** DOCUMENT EXCERPT follows **

Sunday, April 19, 2009

Bill Black Speaks Out on the Stress Tests

Bill Black, a former senior bank regulator and S&L prosecutor, is one of the few people with both the guts and knowledge to speak the truth about how the banking crisis is being mishandled, and principally by the people who caused it in the first place. When all we get is spin from Larry Summers and Tim Geithner, it's reassuring that at least one strong, reasoned voice is willing to speak the truth.



From the article that accompanied the video:

The bank stress tests currently underway are “a complete sham,” says William
Black, a former senior bank regulator and S&L prosecutor, and currently an
Associate Professor of Economics and Law at the University of Missouri - Kansas
City. “It’s a Potemkin model. Built to fool people.” Like many others, Black
believes the “worst case scenario” used in the stress test don’t go far enough.

He detailed these and related concerns in a recent interview with Naked
Capitalism. But Black, who was counsel to the Federal Home Loan Bank Board
during the S&L Crisis, says the program's failings go way beyond such
technical issues. “There is no real purpose [of the stress test] other than to
fool us. To make us chumps,” Black says. Noting policymakers have long stated
the problem is a lack of confidence, Black says Treasury Secretary Tim Geithner
is now essentially saying: “’If we lie and they believe us, all will be well.’
It’s Orwellian."

The former regulator is extremely critical of Geithner,
calling him a “failed regulator” now “adding to failed policy” by not allowing
“banks that really need desperately to be closed” to fail. (On Saturday,
Geithner said on Face the Nation, if banks need "exceptional assistance" in the
future "then we'll make sure that assistance comes with conditions," including
potentially changing management and the board, but did not say they'd be shut
down.)

** End of DOCUMENT EXCERPT **

### ABOUT THIS EXERCISE
Answer these questions from the blog post on Bill Black and the bank stress tests.
(a) At which university is Black an Associate Professor of Economics and Law?
(b) For which body was he counsel during the S&L Crisis?
(c) On which program did Geithner speak on Saturday about banks needing "exceptional assistance"?

** PROVIDED MATERIAL follows **

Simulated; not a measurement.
{"formula": "Zr2Sn3", "space_group": "C2/m", "property": "electric field gradients and quadrupole couplings", "method": {"name": "r²SCAN", "program": "dft", "known_error": "In our tests on 74 crystals, 83 quadrupole couplings of various elements lay typically 10% from the measured ones, and within 25% four times in five, though small ones can be far off."}, "notes": ["The gradients are for atoms at rest. Vzz is the tensor's principal value of largest size. A coupling is the size of eQVzz/h, for the isotope's tabulated quadrupole moment Q (Stone, IAEA, INDC(NDS)-0833, 2021). A site's number counts its element's sites in the structure's order.", "Spin–orbit coupling is left out, which can move the gradients at and beside Sn. In our tests it moved some heavy elements' by next to nothing, and Bi's in Bi₂Se₃ by over half."], "caution": "Some of these results are doubtful; see the notes after them.", "values": {"sites": {"Zr": {"Vzz_1e21_V_per_m2": -4.73, "asymmetry": 0.31, "Vzz_axis": "towards a neighbouring Sn", "isotope": "91Zr", "quadrupole_coupling_size_MHz": 20.1, "highest_NQR_line_MHz": 5.93}, "Sn1": {"Vzz_1e21_V_per_m2": 34.7, "asymmetry": 0.0}, "Sn2": {"Vzz_1e21_V_per_m2": 12.0, "asymmetry": 0.18}}}, "structure": {"cell": {"a": 10.481, "b": 4.164, "c": 7.056, "beta": 131.51}, "sites": [["Zr", "4i", 0.4238, 0, 0.6486], ["Sn", "2a", 0, 0, 0], ["Sn", "4i", 0.1859, 0, 0.7564]], "relaxed_in": "r²SCAN", "starting_structure": "a calculated one from the Alexandria database"}, "ground_state": {"method": "r²SCAN", "program": "dft", "energy_above_hull_meV_per_atom": 99, "magnetic_order": "none"}, "notes_on_the_results": {"notes": ["At Sn1 and Sn2, a coarser mesh of k-points may change the gradient by up to a quarter, or by 0.04 × 10²¹ V/m² where it is small.", "The remaining notes are on the crystal's structure and ground state.", "Another structure of this formula, one built by analogy with a form of Ti₂Sn₃, in space group Cmce, lies 43 meV per atom below the crystal."]}, "run_times": {"this_property": ["r²SCAN single point with electric field gradients, 2 runs (5 atoms): 9 s (1,728 k-points) and 31 s (3,456 k-points) on 16 vCPUs (Intel Xeon)."]}}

** End of PROVIDED MATERIAL **

### EXERCISE RESPONSE
(a) Black is an Associate Professor at the University of Missouri - Kansas City.
(b) He was counsel to the Federal Home Loan Bank Board.
(c) Geithner spoke on Face the Nation.